• [Work item A]: Using the forum thread on safe programming in C and C++, explain in one or two sentences why the managed modules of the large DCOM application sometimes suffer from bad code.
• [Work item B]: Do these statements agree with the forum thread on safe programming in C and C++? Answer yes or no for each and quote the deciding words exactly: (i) The large application's unmanaged modules are generally easier to debug during development. (ii) Memory is one resource among others. (iii) Garbage collection is automatically better than managing without it.

• [Passage]:
"""
If you are someone who programs in C or C++, without the managed-language benefits of memory management, type checking or buffer overrun protection, using pointer arithmetic, how do you make sure that your programs are safe? Do you use a lot of unit tests, or are you just a cautious coder? Do you have other methods?
All of the above. I use:
- A lot of caution
- Smart Pointers as much as possible
- Data structures which have been tested, a lot of STL
- Unit tests all the time
- Memory validation tools like MemValidator and AppVerifier
- Pray every night it doesn't crash on customer site.
Actually, I am just exaggerating. Its not too bad and its actually not too hard to keep control of resources if you structure your code properly.
Interesting note. I have a large application which uses DCOM and has managed and unmanaged modules. The unmanaged modules generally are harder to debug during development, but perform very well at the customer site because of the many tests run on it. The managed modules sometimes suffer from bad code because the garbage collector is so flexible, programmers get lazy in checking resource usage.
Just as relevant - how do you ensure your files and sockets are closed, your locks released, yada yada. Memory is not the only resource, and with GC, you inherently lose reliable/timely destruction.
Neither GC nor non-GC is automatically superior. Each has benefits, each has its price, and a good programmer should be able to cope with both.
"""
• [Source material]:
"""
ML-HSE06 predicts that Zr on Tb's site in Tb2S3 (Pnma) (remark: further charges may be stable; 4f levels left out) has a (0/+1) thermodynamic transition level above the valence band edge of 1.3 eV.
ML-HSE06 gives interstitial H (H<sub>i</sub>) in orthorhombic MgNb<sub>2</sub>Hg<sub>2</sub>O<sub>8</sub> (Imm2, No. 44) (remark: further charges may be stable) a (0/+1) thermodynamic transition level above the valence band edge of 2.8 eV.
"""
• [Expected output A]: The garbage collector is so flexible that programmers get lazy in checking resource usage, so the managed modules sometimes suffer from bad code.

• [Expected output B]:
(i) No: "The unmanaged modules generally are harder to debug during development".
(ii) Yes: "Memory is not the only resource".
(iii) No: "Neither GC nor non-GC is automatically superior."